One final question for me is what state the database is left in after an aborted import. I assume there is not a BEGIN/COMMIT or SAVEPOINT block on the database which is started at the beginning of the import process? If we get half way down the import, and something fails, is everything rolled back to the state the database was to begin with, is the partial import committed?
Thanks for looking into this.
Best regards,
Jason
···
On Mon, Feb 6, 2012 at 10:32 PM, Bob Jolliffe bobjolliffe@gmail.com wrote:
One of the difficulties of providing good user feedback on import is
the that we spawn an extra thread to do the actual importing and we
don’t have very sophisticated inter-thread communication with that
worker beyond the “status message” which is a transient thing. And
better logging is not a substitute for user feedback.
Is there a really compelling reason to spawn this extra thread? Doing
the import synchronously (in the same thread as the action) would make
it much simpler to provide progressive and useful feedback to the
user.
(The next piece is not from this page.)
3.51, "dielectric-dependent hybrid": 3.29}, "dielectric-dependent_hybrid's_share_of_exact_exchange": 0.148, "space_group": {"r²SCAN+rVV10": "Cm, whose arrangement is itself polar", "PBEsol": "Cm, whose arrangement is itself polar", "LDA": "Cm, whose arrangement is itself polar"}, "a_b_c_A": {"r²SCAN+rVV10": [4.56, 4.56, 2.948], "PBEsol": [4.571, 4.571, 2.94], "LDA": [4.528, 4.528, 2.92]}, "angles_deg": {"r²SCAN+rVV10": [90.1, 90.1, 89.1], "PBEsol": [90.1, 90.1, 89.0], "LDA": [90.1, 90.1, 89.1]}, "volume_per_formula_unit_A3": {"r²SCAN+rVV10": 30.64, "PBEsol": 30.71, "LDA": 29.92}, "mean_polar_shift_of_Ti_along_a_b_c_A": {"r²SCAN+rVV10": [-0.002, -0.002, -0.014], "PBEsol": [0.008, 0.008, -0.02], "LDA": [-0.003, -0.003, -0.013]}, "polarisation_of_the_ions'_shifts_by_formal_charges_uC_per_cm2": {"r²SCAN+rVV10": 2.2, "PBEsol": 3.4, "LDA": 2.3}, "what_explains_them_in_r²SCAN+rVV10": {"by_element": {"Ti": {"mean_bond_A": 1.936, "shortest_bond_A": 1.742, "coordination": 5.6, "largest_shift_A": 0.4, "mean_PBEsol_born_charge_along_a_b_c_e": [5.66, 5.66, 6.89]}, "Al": {"mean_bond_A": 1.904, "shortest_bond_A": 1.854, "coordination": 6.0, "largest_shift_A": 0.09, "mean_PBEsol_born_charge_along_a_b_c_e": [3.59, 3.59, 3.87]}, "O": {"largest_shift_A": 0.19, "mean_PBEsol_born_charge_along_a_b_c_e": [-2.79, -2.79, -3.36]}}, "framework's_bonds": {"ideal": 93, "lost": 0, "new": 0}, "cations_on_the_sites_beside_each_anion_vacancy": ["Ti Ti Ti"], "valence_edge": {"over_the_mean_potential_at_the_oxygen_cores_eV": 122.75, "elements'_shares": {"O": 0.98}}, "conduction_edge": {"over_the_mean_potential_at_the_oxygen_cores_eV": 125.07, "elements'_shares": {"Ti": 0.95}}}, "changes": {"from": "rutile TiO₂, stress-free", "1000 over the mean static permittivity": {"r²SCAN+rVV10": 3.2, "PBEsol": 3.7, "LDA": 3.8, "methods_agree_on_the_sign": "yes"}, "the permittivity between fields of ±1 MV/cm along the most polarisable axis": {"r²SCAN+rVV10": -156.0, "PBEsol": -219.0, "LDA": -133.0, "methods_agree_on_the_sign": "yes"}, "the gap, in eV": {"r²SCAN+rVV10": 0.11, "PBEsol": 0.1, "LDA": 0.07, "HSE06": 0.11, "dielectric-dependent hybrid": 0.29, "methods_agree_on_the_sign": "yes"}}, "r²SCAN+rVV10_structure": {"cell_A": [[4.592, 4.592, 5.889], [4.599, 4.599, -5.901], [-4.521, 4.528, -5.895]], "fractional_positions": {"Ti": "0.1216 0.3807 0.9892; 0.0034 0.0022 0.0046; 0.3856 0.1181 0.0161; 0.0255 0.5249 0.5000; 0.3893 0.6467 0.5000; 0.2264 0.2386 0.5000; 0.5874 0.3735 0.5000; 0.4958 0.0064 0.5000; 0.8682 0.0808 0.5000; 0.2498 0.7556 0.9931; 0.6323 0.8699 0.0108; 0.4988 0.5068 0.9954; 0.8695 0.6342 0.9839; 0.7566 0.2487 0.0069", "Al": "0.1294 0.8754 0.5000; 0.7482 0.7396 0.5000", "O": "0.0922 0.0879 0.5000; 0.2099 0.2769 0.6930; 0.4730 0.0317 0.6940; 0.0169 0.4698 0.3070; 0.0993 0.5994 0.9990; 0.2790 0.2257 0.3060; 0.1567 0.1494 0.0071; 0.3493 0.3489 0.9988; 0.6003 0.0985 0.0010; 0.0245 0.9802 0.7958; 0.2762 0.7253 0.8002; 0.1592 0.6635 0.5000; 0.3456 0.8572 0.5000; 0.5307 0.4750 0.8053; 0.2255 0.7803 0.1947; 0.3885 0.4104 0.5000; 0.5998 0.5934 0.5000; 0.7788 0.2267 0.7998; 0.4790 0.5265 0.2002; 0.6587 0.1590 0.5000; 0.7287 0.2760 0.2042; 0.9760 0.0254 0.1998; 0.7262 0.7757 0.6906; 0.9667 0.5200 0.6915; 0.5356 0.9663 0.3094; 0.4024 0.9034 0.9982; 0.7752 0.7115 0.3085; 0.6495 0.6565 0.9929; 0.8505 0.8477 0.0012; 0.9042 0.4015 0.0018; 0.9065 0.8805 0.5000"}}, "notes_on_the_results": {"doubts": ["In r²SCAN+rVV10, PBEsol and the LDA the cell is polar, so its permittivity may be a frozen ferroelectric's, and far from that at room temperature."]}, "run_times": ["a search with the learned potential PET-MAD, 6 runs (10 to 47 atoms): 32 to 296 s each on 16 vCPUs (AMD EPYC, Intel Xeon).", "a search with the learned potential PET-MAD, 4 runs (47 atoms): 249 to 430 s each on 32 vCPUs (AMD EPYC).", "PBEsol relaxation in VASP, 19 runs (47 atoms): 92 to 1,246 s each on 32 vCPUs (AMD EPYC, Intel Xeon).", "PBEsol forces on displaced atoms in VASP, 24 runs (47 atoms): 882 to 3,224 s each on 32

There is a general principle in UI design that you want to keep
the UI responsive during long-running operations but I am not sure
that should necessarily be the case here. It’s more important to have
better feedback and you actually want the user to wait until the
process is complete. Of course this can be done between two threads
but it seems kind of unnecessary - and anyway the assumption would
still be that the user does not navigate away from the page while the
import is continuing. Does anyone have an opinion?
The other alternative would be to progressively build up (and store?)
a report of happenings during the import process and allow the user to
browse back through previous imports. This can be nice but more
complex than just running a synchronous thread.